The survey focused on cash flow issues resulting from payment problems. Here are some common payment challenges that small business owners face:
- Just one-third of small business owners say they get paid immediately for their products or services.
- 12 percent say it’s standard for customers to take one month or longer to pay.
- 10 percent say they have had customers avoid paying for 181 days or more.
In addition to late payments, customer payment fraud is a serious problem for entrepreneurs in the survey.
- One-fourth of small business owners say they have had a chargeback in the past year. (A chargeback is a disputed or fraudulent transaction that ends with the business owner having to make good on the loss.)
- Multiple instances of customer payment fraud are common; in fact, 8 percent of those who have suffered customer payment fraud say it’s happened 10 times or more.
- Customer payment fraud is an early and ongoing problem. 21 percent of entrepreneurs hit by customer payment fraud say it started within a year of opening their business; 51 percent say it started within two years.
Small business owners in the survey who handle customer payments within the same software apps used to manage their businesses, such as Square or Shopify, report having fewer cash flow problems. Does using fewer apps lessen the risk of payment fraud? The survey isn’t conclusive, but it seems to me that the fewer apps and steps are involved in issuing invoices, accepting and processing payment, the fewer opportunities for errors exist.
The following tips can help you get a grip on your cash flow:
- Monitor your cash flow weekly (or more often if you’re really having problems) using your business accounting software.
- Invoice customers as soon as possible. Instead of waiting until the end of the month, invoice as soon as the product or service is delivered.
- Follow up on invoices promptly. Many accounting or invoicing software apps can automatically follow up with customers as soon an invoice is due.

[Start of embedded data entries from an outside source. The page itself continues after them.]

{"compound": "MnTaVO6", "space_group": "P-31c", "method": "HSE06", "theoretical least direct gap [eV]": 2.08, "theoretical band gap with spin-orbit coupling [eV]": 2.06}
{"compound": "RbFeP3O9", "space_group": "P1", "method": "HSE06", "theoretical least direct gap [eV]": 3.97}
{"compound": "MnCaO2Cl", "space_group": "C2/m", "method": "HSE06", "theoretical least direct gap [eV]": 3.03}
{"compound": "C4H2Cl2N2", "space_group": "P21/c", "method": "HSE06", "theoretical least direct gap [eV]": 4.89, "theoretical band gap with spin-orbit coupling [eV]": 4.89}
{"compound": "RhLi8O6", "space_group": "R-3", "method": "HSE06", "theoretical least direct gap [eV]": 1.75}
{"compound": "CsSrNbO4", "space_group": "P21/m", "method": "HSE06", "theoretical least direct gap [eV]": 5.69, "theoretical band gap with spin-orbit coupling [eV]": 5.67}
{"compound": "Cs2N3I", "space_group": "P4/mbm", "method": "HSE06", "theoretical least direct gap [eV]": 5.36, "theoretical band gap with spin-orbit coupling [eV]": 5.04, "theoretical least direct gap with spin-orbit coupling [eV]": 5.04}
{"compound": "Ga4LiI5", "space_group": "I4", "method": "HSE06", "theoretical least direct gap [eV]": 2.23, "theoretical band gap with spin-orbit coupling [eV]": 2.17, "theoretical least direct gap with spin-orbit coupling [eV]": 2.17}
{"compound": "BiLuO4", "space_group": "P2/c", "method": "HSE06", "theoretical least direct gap [eV]": 2.06, "theoretical band gap with spin-orbit coupling [eV]": 2.05, "theoretical least direct gap with spin-orbit coupling [eV]": 2.10}
{"compound": "CoLi2GeS4", "space_group": "Pc", "method": "HSE06", "theoretical least direct gap [eV]": 3.18}
{"compound": "Cs2MgGeO4", "space_group": "Pc", "method": "HSE06", "theoretical least direct gap [eV]": 5.43, "theoretical band gap with spin-orbit coupling [eV]": 5.43}
{"compound": "AcSAt", "space_group": "R-3m", "method": "HSE06", "theoretical least direct gap [eV]": 3.96, "theoretical band gap with spin-orbit coupling [eV]": 3.10, "theoretical least direct gap with spin-orbit coupling [eV]": 3.42}
{"compound": "AuRbCsI", "space_group": "R3m", "method": "HSE06", "theoretical least direct gap [eV]": 3.64, "theoretical band gap with spin-orbit coupling [eV]": 3.38, "theoretical least direct gap with spin-orbit coupling [eV]": 3.60}
{"compound": "NaPuP2O8", "space_group": "C2/m", "method": "HSE06", "theoretical least direct gap [eV]": 2.03}
{"compound": "Tl3P11", "space_group": "Cm", "method": "HSE06", "theoretical least direct gap [eV]": 1.17, "theoretical band gap with spin-orbit coupling [eV]": 0.72, "theoretical least direct gap with spin-orbit coupling [eV]": 1.04}
{"compound": "Cs3TcN3", "space_group": "C2/m", "method": "HSE06", "theoretical least direct gap [eV]": 2.02, "theoretical band gap with spin-orbit coupling [eV]": 1.76}
{"compound": "Fr3RbTe2", "space_group": "P-4m2", "method": "HSE06", "theoretical least direct gap [eV]": 2.22, "theoretical band gap with spin-orbit coupling [eV]": 2.07, "theoretical least direct gap with spin-orbit coupling [eV]": 2.10}
{"compound": "PbSr2BaI8", "space_group": "P2/m", "method": "r²SCAN+rVV10", "theoretical least direct gap [eV]": 3.44, "theoretical band gap with spin-orbit coupling [eV]": 2.70}
{"compound": "AmKO3", "space_group": "Pm-3m", "method": "r2SCAN", "theoretical least direct gap [eV]": 1.23, "theoretical band gap with spin-orbit coupling [eV]": 0.84}
{"compound": "YInTe2", "space_group": "C2/m", "method": "HSE06", "theoretical least direct gap [eV]": 1.05, "theoretical band gap with spin-orbit coupling [eV]": 0.93, "theoretical least direct gap with spin-orbit coupling [eV]": 0.93}
{"compound": "Nb2Cs5S4Br9", "space_group": "Immm", "method": "HSE06", "theoretical least direct gap [eV]": 2.77, "theoretical band gap with spin-orbit coupling [eV]": 2.76}
{"compound": "VBiCa2O6", "space_group": "Cmc21", "method": "GW (G₀W₀@r²SCAN)", "theoretical least direct gap [eV]": 5.21, "quasiparticle weight at valence top": 0.78, "quasiparticle weight at conduction bottom": 0.76, "theoretical band gap with spin-orbit coupling [eV]": 5.12, "theoretical least direct gap with spin-orbit coupling [eV]": 5.16}
{"compound": "K3Ac2BiS6", "space_group": "C2/m", "method": "HSE06", "theoretical least direct gap [eV]": 3.96, "theoretical band gap with spin-orbit coupling [eV]": 3.17, "theoretical least direct gap with spin-orbit coupling [eV]": 3.21}
{"compound": "LiAlC2N4", "space_group": "Pbcn", "method": "GW (G₀W₀@r²SCAN)", "theoretical least direct gap [eV]": 6.36, "quasiparticle weight at valence top": 0.81, "quasiparticle weight at conduction bottom": 0.83}
{"compound": "Ba3SiO5 (tribarium silicate)", "space_group": "P-43m", "method": "GW (G₀W₀@r²SCAN)", "theoretical least direct gap [eV]": 4.95, "quasiparticle weight at valence top": 0.76, "quasiparticle weight at conduction bottom": 0.86, "theoretical band gap with spin-orbit coupling [eV]": 4.93, "theoretical least direct gap with spin-orbit coupling [eV]": 4.93}
{"compound": "V7S8", "space_group": "P-1", "method": "HSE06", "theoretical least direct gap [eV]": 0.91}
{"compound": "La2W3O12 (lanthanum(III) tungstate)", "space_group": "C2/c", "method": "HSE06", "theoretical least direct gap [eV]": 5.43, "theoretical band gap with spin-orbit coupling [eV]": 5.33, "theoretical least direct gap with spin-orbit coupling [eV]": 5.41}
{"compound": "LiK2PS4", "space_group": "Fddd", "method": "HSE06", "theoretical least direct gap [eV]": 3.68, "theoretical band gap with spin-orbit coupling [eV]": 3.61}
{"compound": "Cs4Sb2O5", "space_group": "Cm", "method": "HSE06", "theoretical least direct gap [eV]": 3.80, "theoretical band gap with spin-orbit coupling [eV]": 3.79, "theoretical least direct gap with spin-orbit coupling [eV]": 3.79}
{"compound": "InNa2RbBr4", "space_group": "P2/m", "method": "HSE06", "theoretical least direct gap [eV]": 3.75, "theoretical band gap with spin-orbit coupling [eV]": 3.46}
{"compound": "AgIrCs2H6", "space_group": "P-3m1", "method": "HSE06", "theoretical least direct gap [eV]": 4.36, "theoretical band gap with spin-orbit coupling [eV]": 4.13, "theoretical least direct gap with spin-orbit coupling [eV]": 4.18}
{"compound": "C18H15Cl3N2Zn", "space_group": "P-1", "method": "HSE06", "theoretical least direct gap [eV]": 3.21, "theoretical band gap with spin-orbit coupling [eV]": 3.20}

- Go online. Fifty-eight percent of small business owners in the survey say they visit their bank daily or weekly to deposit cash or checks, so if you’re still sending invoices by mail and waiting for checks to arrive, you’re not alone. However, you are wasting a lot of time. Get set up to issue invoices and accept customer payments online and to deposit checks from the comfort of your office by scanning or snapping a photo with your smartphone.

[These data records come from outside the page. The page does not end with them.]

DFT (PBEsol) predicts that C on the N site (site 3 of 4) in Ge1 N4 Si2 (#11) (1 in 16) has a lattice parameter a of 7.792 Å, a unit-cell parameter b of 2.995 Å, a c of 7.799 Å, a ⟨d⟩ from the doped site to its 3 NNs of 1.846 Å and a volume change per atom of 1.217 %.
PBE+D3(BJ) predicts that 2H beta-GaSe (under -0.8% of biaxial strain in the (0001) plane) has a lattice parameter a of 3.737 Å and a c of 16.07 Å. As measured, unstrained GaSe (β (GaS type), P63/mmc) has a = 3.742 Å (β assignment uncertain).
DFT (PBEsol) gives ordered In0.5Ga0.5P0.5As0.5 (#156) a lattice parameter a of 4.065 Å and a c of 13.44 Å.
DFT (PBE) predicts that Ta on the Ga site in wurtzite GaN (#186) (under +0.75% of biaxial strain in the (0001) plane, 1 in 18) has a lattice parameter a of 3.243 Å, a c of 5.280 Å, a ⟨d⟩ from the doped site to its 4 NNs of 2.028 Å and a volume change per atom of 1.041 %.
PBE+D3(BJ) predicts that ordered In0.5Ga0.5S (#160) has a lattice parameter a of 3.729 Å, a c of 23.65 Å, a mass per unit volume of 4.348 g/cm^3, an average nearest-neighbor distance ⟨dNN⟩ of 2.445 Å and an average interlayer spacing of 7.884 Å.
DFT (r2SCAN) gives C on the N site (site 2 of 6) in ordered Hf0.5Zr0.5N (#6) (8.33% C) a lattice parameter a of 5.596 Å, a unit-cell parameter b of 3.228 Å, a c of 7.911 Å, a ⟨d⟩ from the doped site to its 6 NNs of 2.267 Å and a volume change per atom of 0.633 %.
DFT (PBE) gives Al on the Si site (site 1 of 2) in ordered Hf0.5Zr0.5SiO4 (#119) (1 in 6) a lattice parameter a of 6.660 Å, a c of 6.071 Å, a ⟨d⟩ from the doped site to its 4 NNs of 1.743 Å and a volume change per atom of 1.223 %.
r2SCAN+D3(BJ) gives P on the S site (next to 1 Mo and 2 W) in Mo2 Re1 S8 W1 (#25) (6.25% P) a lattice parameter a of 3.197 Å, a unit-cell parameter b of 12.01 Å, a c of 5.497 Å, a ⟨d⟩ from the doped site to its 3 NNs of 2.427 Å and a volume change per atom of -1.489 %.
DFT (PBE) gives Ba2 Nb1 O6 Sn1 (#123) a lattice parameter a of 4.202 Å and a c of 8.478 Å.
rev-vdW-DF2 gives PbTiTe3 (R3m) a lattice parameter a of 4.010 Å, a c of 32.80 Å, a mass per unit volume of 6.957 g/cm^3, an average nearest-neighbor distance ⟨dNN⟩ of 2.876 Å and an average interlayer spacing of 10.93 Å.
DFT (r2SCAN) predicts that Sn substituting for Ge in GeC7 (P-43m) (1 in 8) has a lattice parameter a of 3.873 Å, a ⟨d⟩ from the doped site to its 4 NNs of 1.925 Å and a volume change per atom of 1.583 %.
PBE+D3(BJ) gives 1T-HfS2 (#164) (under -1% of biaxial strain in the (0001) plane) a lattice parameter a of 3.569 Å and a c of 5.768 Å. Measurements on unstrained HfS2 (octahedral coordination, P-3m1) find a = 3.635, c = 5.837 Å.
DFT (PBE) gives As1 Si1 Ta1 (#129) a lattice parameter a of 3.516 Å and a c of 7.935 Å. As measured, it has a = 3.499, c = 7.857 Å (tetragonal).
PBE+D3(BJ) gives Cl on the S site in Janus PtSSe (16.7% Cl) a lattice parameter a of 3.684 Å, a c of 4.822 Å, a ⟨d⟩ from the doped site to its 3 NNs of 2.583 Å and a volume change per atom of 2.694 %.
DFT (PBEsol) predicts that ordered W0.5Mo0.5N (#194) has a lattice parameter a of 2.828 Å and a c of 11.42 Å.
DFT (PBEsol) predicts that C on the N site (next to 6 Ti) in ordered Hf0.2Zr0.4Ti0.4N (#166) (6.67% C) has a lattice parameter a of 3.120 Å, a c of 38.32 Å, a ⟨d⟩ from the doped site to its 6 NNs of 2.132 Å and a volume change per atom of 0.439 %.
DFT (PBE) predicts that CoPtAuCu (Pmm2) has a lattice parameter a of 2.786 Å, a unit-cell parameter b of 3.670 Å, a c of 5.594 Å, a mass per unit volume of 14.94 g/cm^3, an average nearest-neighbor distance ⟨dNN⟩ of 2.637 Å and a minimum interatomic distance of 2.608 Å.
DFT (PBEsol) predicts that Sb on the Te site in Ag2 Mg3 Te4 (#215) (1 in 16) has a lattice parameter a of 6.474 Å, a ⟨d⟩ from the doped site to its 5 NNs of 2.764 Å and a volume change per atom of -0.214 %.
DFT (PBEsol) predicts that Ca4P2O (I4/mmm) has a lattice parameter a of 4.458 Å, a c of 14.92 Å, a mass per unit volume of 2.669 g/cm^3, an average nearest-neighbor distance ⟨dNN⟩ of 2.507 Å and a minimum interatomic distance of 2.229 Å. As measured, it has a = 4.497 Å.
DFT (PBEsol) gives ordered In0.5Ga0.5As (#156) a lattice parameter a of 4.141 Å and a c of 20.57 Å.
DFT (PBEsol) gives Cd1 Cs1 Gd1 Te3 (#63) a lattice parameter a of 4.485 Å, a unit-cell parameter b of 16.75 Å and a c of 11.69 Å. In the lab, Cd1 Cs1 Gd1 Te3 (Cmcm) shows a = 4.512, b = 16.783, c = 11.818 Å (293 K, diffraction, on the paper's own axes).
DFT (r2SCAN) gives Al2 In1 O6 Sc1 (#164) a lattice parameter a of 3.240 Å and a c of 11.70 Å.
DFT (PBEsol) gives Nb2 Zr1 (#227) a lattice parameter a of 7.762 Å.
DFT (PBEsol) gives Hf on the Ti site in C1 O1 Ti2 (#166) (7.14% Hf) a lattice parameter a of 3.024 Å, a c of 15.10 Å, a ⟨d⟩ from the doped site to its 6 NNs of 2.192 Å and a volume change per atom of 1.782 %.
DFT (PBEsol) gives Mn2Au5 (C2/m) a lattice parameter a of 9.155 Å, a unit-cell parameter b of 3.867 Å, a c of 6.528 Å, a mass per unit volume of 15.85 g/cm^3, an average nearest-neighbor distance ⟨dNN⟩ of 2.787 Å and an interaxial angle β in the conventional cell of 96.89 deg.
DFT (PBE) predicts that Sb substituting for Sn in SnGe5Si2 (P3m1) (1 in 4) has a lattice parameter a of 4.104 Å, a c of 13.46 Å, a ⟨d⟩ from the doped site to its 4 NNs of 2.642 Å and a volume change per atom of 0.457 %.
DFT (PBEsol) gives thortveitite-type In2Si2O7 a lattice parameter a of 6.634 Å, a unit-cell parameter b of 8.659 Å, a c of 4.731 Å and an interaxial angle β in the conventional cell of 102.6 deg. Experiment gives it a = 6.626, b = 8.604, c = 4.707 Å (single crystal, 300 K, single-crystal X-ray diffraction, on the paper's own axes).
DFT (PBEsol) predicts that O substituting for F (1-fold site) in TlAlF4 (P4/mmm) (12.5% O) has a lattice parameter a of 3.620 Å, a c of 6.329 Å, an average distance from the dopant site to its nearest neighbor of 1.898 Å and a volume change per atom of -1.662 %.
DFT (LDA) gives Te on the As site (site 5 of 5) in Al4 As5 Ga2 P1 (#156) (1 in 15) a lattice parameter a of 3.979 Å, a c of 19.51 Å, a ⟨d⟩ from the doped site to its 4 NNs of 2.677 Å and a volume change per atom of 2.004 %.
DFT (PBE) predicts that ordered AsSbSe0.5Te2.5 (#8) has a lattice parameter a of 7.218 Å, a unit-cell parameter b of 4.165 Å and a c of 20.55 Å.
DFT (PBEsol) gives zircon-type BiVO4 a lattice parameter a of 7.303 Å, a c of 6.412 Å, a mass per unit volume of 6.290 g/cm^3, an average nearest-neighbor distance ⟨dNN⟩ of 1.828 Å and an average distance from V to its 4 nearest neighbors of 1.717 Å. When BiVO4 (I41/amd) is measured, a = 7.307, c = 6.466 Å and the density is 6.25 g/cm³ (dreyerite, X-ray).
DFT (r2SCAN) gives LiNbO3-type LiTaO3 a lattice parameter a of 5.137 Å, a c of 13.82 Å, a mass per unit volume of 7.441 g/cm^3, an average nearest-neighbor distance ⟨dNN⟩ of 1.941 Å and an average distance from Ta to its 6 nearest neighbors of 1.994 Å. Experiment gives it a = 5.15, c = 13.77 Å (hexagonal, single crystal) and a density of 7.4 g/cm³ (single crystal).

Chargebacks most often happen to e-commerce businesses; customers will claim an item never arrived or was not as described on the website. You can reduce the chances of chargebacks by:
- Setting clear shipping, return and exchange policies
- Providing detailed descriptions and multiple photos of products on your website to eliminate disappointment
- Using online tracking when you ship an order
- Responding quickly to customer complaints and problems. Ideally, you can resolve the issue without the customer going to their credit card company.